Optimize / simple Set Covering Problem Let $k,m\in\mathbb{N}$ be given. Let $M:=\{0,... , m-1\}$. How to find a subset $T\subset M$, $|T|=k$ such that $|T+T|$ is maximal, where $T+T=\{ (a+b)\mathbin\%m \mid a\in T,b\in T \}$ (“%” means modulo)?
I tried to construct a sequence of numbers which maximize $|T+T|$. But I couldn’t figure out:


*

*Is it possible to cover the whole set $M$ for $k\leq \sqrt{m}$?

*What is the best way to construct such a sequence in theory?

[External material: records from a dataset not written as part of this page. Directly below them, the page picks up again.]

crystal, space group, system, functional, remark, formation energy [eV atom⁻¹], observed
Zn2Au3Pd3Ca8, #42, -, OFR2, doubtful: it includes the strain energy of another functional's geometry, -0.61, -
Y4Ni2Ru2Ga, Cm, -, HSE06, doubtful: it includes the strain energy of another functional's geometry, -0.51, -
Rh2Ta, #63, -, vdW-DF2, doubtful: it includes the strain energy of another functional's geometry, -0.42, -
GaMgPd4Y6, #139, -, SevenNet-l3i5 (machine-learned potential), -, -0.71, -
NbTa2Sr4LiO12, #139, -, mBEEF, -, -3.14, -
Pt3O4, #223, -, r²SCAN, -, -0.57, Pt3O4 (phase not stated): formation enthalpy -39 kcal/mol (298 K)
Pd4RhCa5, #123, -, rev-vdW-DF2, doubtful: it includes the strain energy of another functional's geometry, -0.60, -
ZnCaBa, #107, -, r2SCAN+SOC, -, -0.13, -
CuRu2Sc3, #123, -, PBEsol, -, -0.49, -
Ni3Mg2LiH9, #164, -, HSE06, doubtful: it includes the strain energy of another functional's geometry, -0.23, -
Au5Lu3, #189, -, LDA, doubtful: it includes the strain energy of another functional's geometry, -0.83, -
W3Ta3C2N4, #156, -, r2SCAN+D3(BJ)+SOC, -, -0.80, -
Ti5MnIr6, P2/m, -, r²SCAN, not the ground state, -0.90, -
Ag3CuY4Se8, #156, -, MACE-MPA-0 (machine-learned potential), -, -1.22, -
GaPd6Sr2, #12, -, r²SCAN, -, -0.62, -
Sn4NiLa2, #38, -, HSE06, doubtful: it includes the strain energy of another functional's geometry, -0.75, -
AlPS4, #12, -, rVV10, -, -0.68, -
HfSTe, #156, "nanosheet, 1L nanosheet", rVV10, -, -1.11, -
Nb3VN5, Cm, -, PET-MAD-S 1.6 (machine-learned potential), -, -1.21, -
YRuO4, P21/c, -, SevenNet-l3i5 (machine-learned potential), -, -2.02, -
MgPb2S3, Immm, -, HSE06, -, -0.84, -
ZnCuIrSr, #160, -, mBEEF, doubtful: it includes the strain energy of another functional's geometry, -0.22, -
ZrHfCTe, #164, -, PBEsol, -, -0.97, -
ZrSnBr6, #12, -, LDA, doubtful: it includes the strain energy of another functional's geometry, -1.44, -
Zr2AuB2, Cmmm, -, PET-MAD-S 1.6 (machine-learned potential), -, -0.82, -
GaCd2AgTe4, #6, -, HSE06, -, -0.42, -
Hf2PSe2, #166, -, r2SCAN+D3(BJ), -, -1.51, -
PtAuPdCu3, I4/mmm, -, PET-OMat-S (machine-learned potential), -, -0.12, -
MoW2NbTa2, #107, -, PBEsol, -, -0.12, -
NiHf6Se2, #189, -, PET-OMat-S (machine-learned potential), -, -0.57, -
CuAg4, #63, -, PET-MAD-S 1.6 (machine-learned potential), -, 0.06, -
Ga3YLa2In3, #38, -, WC, doubtful: it includes the strain energy of another functional's geometry, -0.57, -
Computed values

Within DFT (PBE), As2 Ni6 P1 (space group P-6) (remark: doubtful: it includes the strain energy of another functional's geometry) is found to have an energy of mixing from Ni2P and Ni2As in the P-62m structure of 3.588 meV/atom.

Sc10BC [C2/m]
functional: PET-MAD-S 1.6 (machine-learned potential)
volume: 22.1 Å3/atom

Cu3SbTe4 [Pmn2_1], tin-for-antimony substitution, site fraction 1/4
functional: DFT (LDA)
density of states N(E) averaged over approximately EF ± 0.4 eV: 0.410 states/eV per atom

Cs2MgBr4 [I4/mmm]
functional: MS1
formation energy: -1.85 eV atom⁻¹

rock-salt CoO [Fm-3m]
functional: DFT-PBEsol
remark: doubtful
spin polarisation in the vicinity of the Fermi level: -65.58 %
single-crystal elastic constant C11: 197.7 GPa
single-crystal elastic constant C12: 142.1 GPa
measured: C11 256 GPa, C12 144 GPa

MgTeO4 [F-43m]
functional: DFT-PBEsol
median of the energy distribution of optical transitions: 8.234 eV

Rh2NiAl [P4/mmm], neutral interstitial nitrogen, supercell of 32 atoms
functional: DFT-r2SCAN
maximum atomic displacement in the host lattice: 0.216 Å

bismuth platinate (Bi2Pt2O7) [Fd-3m], chromium-for-platinum substitution, site fraction 1/8
functional: DFT-PBEsol
remark: doubtful: the moment doesn't fit the electron count, so bands are partly filled on this k-mesh
theoretical largest Eg near the Fermi energy: 0.421 eV
theoretical highest occupied to lowest unoccupied eigenvalue gap: 0.000 eV

Fe2Co4CGe2, (101) film, about 12 Å thick ({111} on the underlying cubic axes), with Ir for the outermost Co
functional: DFT-PBEsol
average nearest-neighbor distance: 2.003 Å
height difference Δz between the highest and lowest atoms: 11.48 Å
substituent–host NN distance in the slab: 2.043 Å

I am looking for papers which deals with this topic or any word to find those papers. I don’t think this problem is running under the ordinary topic name “set covering problems”.
My idea to construct such a sequence is $a_0=0;a_{i+1}=a_i+(k-i)$ for $T=\{a_i\mid i=0,...,k-1\}$ to get as small number of collisions as possible among the sums in $T+T$. But random subsets of $M$ show me that there are better subsets.
In my opinion it is hard to find such an optimal subset $T$.
Sorry for my bad English.
 A: A relevant keyword in this context is Sidon set (however Sidon is also used in a different context, so when searching do not be surprised if you stumble also over unrelated things).
A subset $T$ of an abelian group $G$, written additively, in your case $\mathbb{Z}/m \mathbb{Z}$ with addition, is called a Sidon set if for $a_1,a_2,a_3,a_4 \in G$ one has 
$a_1+a_2 = a_3+a_4$ if and only if $\{a_1,a_2\} = \{a_3,a_4\}$ (the sets), in other words 
$(a_1,a_2)$ or $(a_2,a_1)$ is equal to $(a_3,a_4)$ (the pairs). Or, verbally, their is no non-trivial way that two sums can be equal (the trivial one being of course that the summands are just flipped).
In yet another way, a simple upper bound for $|T+T|$ is, for $|T|=k$, the expression $k(k+1)/2$, arising as ($k$ choose $2$) plus $k$ [the sum of the elements of two-element subsets plus the 'symmetric sums'] or equivalently $(k^2 - k)/2 + k$ [half the number of pairs with distinct entries plus those pairs with twice the same entry].
Then, a Sidon set is a set that attains this upper bound. For a Sidon set $|T+T|$ is maximal among all elements of this cardinality, and one knows the cardinality precisely.    
This upper bound also answers one of your questions. For $k \le \sqrt{M}$, one has the upper bound for $|T+ T|$ of the form $(M + \sqrt{M})/2$ which is less than $M$ (except for $1$).
So for $k \le \sqrt{M}$ you can never get all elements (except for $M=1$).
Thus to some extent your question is really about Sidon sets. However, if $k$ is too large relative to $M$ the problem arises that no Sidon sets of that cardinality exists anymore.
For very large $k$, the problem becomes 'cheap'. For example if $k > |G|/2$, then you have that $T\cap (g - T)$ is nonempty for each element of $g$ of $G$ and, thus, since $a_1=g-a_2$ with $a_i \in T$ one has in fact $g \in T+T$ and $T+T$ is the full group, and of course cannot be larger.
Since this argument works for each set this can of course be improved (considerably).
A key-word here would be 'additive basis of order two'. I do not continue on this as it seems to me, you care more about small $k$ (in a relative sense).
Regarding your second question, on construction, this is an open problem (towards which however various results are known). The problem is that the precise maximal cardinality  of a Sidon set is not known. So you do not know up to which exact value the bound $(k+1)k/2$ will actually be the right value.
However, there are good constructions for Sidon sets known, and perhaps this is sufficient for you. For a detailed overview of results on Sidon-related resuls see Kevin O'Bryant's annotated bibliography (many mant references). Note however that it is mainly on results in the integers (Sidon sets in the first $n$ integers, or infinite ones, then often called Sidon sequences). Yet, it also contains a section on cyclic groups and in part the results on integers are relevant too.